**WORK ITEM:**
List every person mentioned by name in the basketball text below, giving each full name once.

**SELECTED EXTRACT:**

■ ■ ■ ■ ■ ■ ■

Last week I watched someone on Twitter get relentlessly clowned for a rather large and unforgivable mathematical miscalculation, so let’s try to get these numbers right. Or at the very least, closer than this.
The Bucks’ chances of hitting 70 wins are now incredibly slim. Milwaukee has (1) a 53-11 record after Sunday’s loss to the Suns, (2) just 18 games left in the regular season, and (3) no Giannis Antetokounmpo for the time being. He missed Sunday’s game in Phoenix, and will also sit out Monday’s game in Denver before being reevaluated for a minor sprain in his left knee.
That means the Bucks can afford to lose only one more game to still nab 70 wins. It’s not a feat I’d personally bet on their reaching nor recommend their attempting to reach with the playoffs in sight, but it’s not technically impossible. In November and December, Milwaukee went on an 18-game win streak. Plus, there’s a chance that Giannis will return after a week and miss only the three games between now and next Sunday.
Surviving those won’t be easy for the Bucks, though, who have now lost three of their last four. And number four—Sunday’s 140-131 loss to the Suns, the most points that Phoenix has scored all season and that the Bucks have allowed all season—was the worst of all, and the first night of a back-to-back. The Nuggets are up next, on Monday, followed by the Celtics and Warriors at home. Milwaukee hasn’t completely collapsed without Giannis this season. They’re 5-2 during the seven games he’s missed, albeit all but one played against teams with losing records, and still manage a positive net rating while he sits, though “net rating” wasn’t much of a defense on Sunday. The bad news: Two of Milwaukee’s 11 losses this year came against Denver and Boston. The good news: Regular-season records are just consolation prizes. Ask the 2016 Warriors.
Is Lance Stephenson what the Pacers need?
Lance Stephenson will never be the preferred answer to any question. But he can be a last resort! The Pacers, who are dealing with a slew of injuries, need another body before it all falls apart, and Stephenson, who last played for the Liaoning Flying Leopards of the CBA, is a familiar face who happens to have played his best basketball in Indiana. The mercurial shooting guard and his former franchise are reportedly in “strong talks” to come to an agreement, The Athletic’s Shams Charania reported Sunday. This would be his third stint with the Pacers. The second go-round didn’t go as well as his first, and the third time would almost certainly be the riskiest of the three, but the Pacers’ options are nil. The trade deadline is long over. Even Dion Waiters has been signed.

■ ■ ■ ■ ■ ■ ■

**MATERIAL PROVIDED:**
Simulation summary

- germanium (Ge), substitutional Y (Y_Ge): r²SCAN distance from the Y atom to its nearest neighbour, Ge (charge +1) 2.71 Å, displacement of the Y atom from the lattice site (charge +1) 1.18 Å, distance from the Y atom to its nearest neighbour, Ge (charge -1) 2.79 Å, displacement of the Y atom from the lattice site (charge -1) 1.14 Å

Computed values

compound  space group  case  method  remark  result
Bi5Zr2O12  C2/m  -  r²SCAN+rVV10  -  average volume per atom 15.1 Å³/atom
NbMo intermetallic  Cmmm  (131) surface plane  r²SCAN  -  electron work function 3.86 eV
SmCuPb  P63mc  -  r²SCAN  4f moments left out  net magnetization 0.00 Bohr magnetons per atom
HfTi₅C₄ (hafnium titanium carbide)  C2/m  -  r²SCAN  -  shear modulus G 115 GPa; Young's modulus (Y) 285 GPa
ZnBeSi2N4  Pc  -  optB86b-vdW  -  formation energy -1.12 eV per atom
Sc₂Ir₅ZnB₂ (scandium iridium zinc boride)  P4/mbm  (110) surface plane  r²SCAN  -  electron work function 4.23 eV
beta-lead orthovanadate  -  (100) surface plane  HSE06, as a correction to r²SCAN  -  HSE06 electron affinity 1.98 eV; IP (HSE06) 6.25 eV
Au₂SnSe₂S  Cmc2₁  -  HSE06+D3  -  formation energy -0.07 eV per atom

First-principles data

At the HSE06+D3(BJ) level, C9H8BrNO in P-1 (at 6 GPa) shows a calculated band gap of 3.8 eV. According to HSE06, Ti2Rh4Ni2B (titanium rhodium nickel boride) in I4/mmm, #139 (+2% uniaxial deformation along [110], cell otherwise fixed) has a calculated band gap of 0.0 eV. At the HSE06 level, HgMgSi2As4 in C2, #5 shows a calculated band gap of 1.5 eV. At the r²SCAN0 level, RbMgBiCl6 (rubidium magnesium bismuth chloride) in P312, #149 shows a calculated band gap of 5.9 eV. According to r²SCAN+rVV10, Ru5Ge2Si3 in P2/m (on the lattice of Co5Ge2Si3) has a calculated band gap of 0.0 eV. At the LAK level, CdScRhPt intermetallic in F-43m, #216 shows a calculated band gap of 0.0 eV. At the OFR2 level, ZrTl2Ga in I4/mmm shows a calculated band gap of 0.0 eV. According to HSE06, YSc2Al2N5 (yttrium scandium aluminum nitride) in C2/m, #12 ((001) plane strained biaxially by +1%, remaining dimensions unchanged) has a calculated band gap of 1.9 eV.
DFT results

| Crystal | Theory | Result |
|---|---|---|
| orthorhombic scandium monosilicide (111)/WC-type molybdenum phosphide (10-11) | r²SCAN+rVV10 | ideal work of separation 3.26 J/m2; shortest interatomic distance across the interface 2.37 Å; work function difference (ScSi minus MoP) -0.28 eV |
| Pa-3 RuS2(100) on P63/mmc CuAlO2(10-10) | r²SCAN+rVV10 with HSE06 band edges | hole barrier from RuS2 into CuAlO2 0.21 eV; electron barrier from CuAlO2 into RuS2 -1.55 eV |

GGA-PBEsol run on Eu2H3Cl (P-3m1, #164), +1.6% equibiaxial strain in (0001) finished: largest atomic spin magnetic moment = 6.660 μ_B, E(ε) − E(0) = 2.628 meV/atom, average in-plane normal stress (+ tensile, − compressive) = 1.739 GPa
GGA-PBEsol run on Na2AlNiO4 (P2/m, #10) (remark: not the ground state) finished: largest atomic spin magnetic moment = 0.763 μ_B
BEEF-vdW run on MnPb3O8 (R-3m, #166) (remark: doubtful: it relaxed to a cell whose proportions differ from the given one's by over 8%) finished: largest atomic spin magnetic moment = 2.847 μ_B, median optical transition energy = 3.523 eV
HISS run on TaNb2Cr2N5 (Imm2, #44), pressure: 15 GPa finished: largest atomic spin magnetic moment = 2.518 μ_B
r²SCAN run on NiIn2SnO6 (R3, #146) finished: largest atomic spin magnetic moment = 1.693 μ_B
BEEF-vdW run on PbBi3Fe3TiO12 (R3, #146) finished: largest atomic spin magnetic moment = 3.991 μ_B
HISS run on Mn2CrGeS6 (R3), +1.5% uniaxial strain along [0001] finished: largest atomic spin magnetic moment = 3.944 μ_B
HSE run on Fr2CuCl5 (P4/mmm, #123), -1.5% equibiaxial strain in (001) (remark: doubtful: the k-mesh, or the interpolation on it, may be too coarse) finished: largest atomic spin magnetic moment = 0.348 μ_B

an orthorhombic CoNi2Si6(110) slab in Immm, #71 (9.3 Å film) was studied in PBEsol, where its surface formation energy equals 1.40 J/m^2.
tetragonal GdFe2Sb2 in I4/mmm, #139 was studied in PBE, where its atomic volume equals 21.1 Å³/atom.
a trigonal In2AsSb(11-20) slab in P3m1, #156 (4.4 Å film) was studied in LDA, where its electron affinity equals 3.70 eV.
Within r2SCAN, a monoclinic HgZn5Te6(010) slab in Cm, #8 (13.0 Å film) is found to have a surface formation energy of 0.31 J/m^2.
monoclinic Bi2InSbS6 in Cm, #8 was studied in PET-OMat-S+D3(BJ) (machine-learned potential), where its heat of formation equals -0.43 eV/atom.
Within PBE+D3(BJ), Sn4C3Ge in R3m is found to have a DOS within ~0.2 eV of E_F of 0.175 states/eV per atom.
Within r2SCAN, Mg4SnSiO8 in F-43m (remark: doubtful) is found to have a hole effective mass m_h* harmonically averaged over directions of 2.027 m₀.
Within SevenNet-0 (machine-learned potential), the (10-10) surface of CoCu in P63/mmc (4.3 Å film) is found to have a surface formation energy of 1.69 J/m^2.
Within PBE, cubic FeCoMn2 in F-43m, #216 is found to have an atomic volume of 11.4 Å³/atom.
a tetragonal In3AsSb2(100) slab in I-4m2, #119 (6.8 Å film) was studied in WC (remark: doubtful: it includes the strain energy of another functional's geometry), where its surface formation energy equals 0.46 J/m^2.
In experiments on SiC (cubic, beta, F-43m), the formation enthalpy is -65.3 kJ/mol, or -0.338 eV/atom (298.15 K). Within MACE-MPA-0 (machine-learned potential), orthorhombic silicon carbide (SiC) in Pmma, #51 is found to have a heat of formation of 0.16 eV/atom.
The (001) surface of HfZrN2 in I41/amd (6.8 Å film) was studied in PBE, where its surface formation energy equals 1.41 J/m^2.
a monoclinic B4N3P(010) slab in Cm, #8 (4.1 Å film) was studied in PBE (remark: doubtful: the gap is so narrow that the bands may be crossed or inverted), where its calculated minimum direct band gap equals 0.075 eV.
Within PBE, Al substituting for Hg (next to 1 S and 3 Se) in HgZn2S2Se in P3m1 (16.7% Al) is found to have a cell length a of 3.996 angstrom, a length of lattice vector c of 20.19 angstrom, an average of the 4 shortest interatomic distances from the doping site of 2.393 angstrom and an atomic volume change ΔΩ/Ω_0 of -0.524 %.
Experimentally, bulk Hg (solid) has a band gap of 0 eV (a metal, no gap). The (11-20) surface of hexagonal mercury (Hg) in P6/mmm, #191 (8.4 Å film) was studied in PBE, where its calculated electronic band gap equals 0.00 eV.
A freestanding sheet of rhombohedral Sb2SSeTe in R3m, #160 (2 layers) was studied in r2SCAN+D4 (remark: doubtful), where its electron affinity equals 5.61 eV.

■ ■ ■ ■ ■ ■ ■

**TASK SOLUTION:**
Giannis Antetokounmpo, Lance Stephenson, Shams Charania, Dion Waiters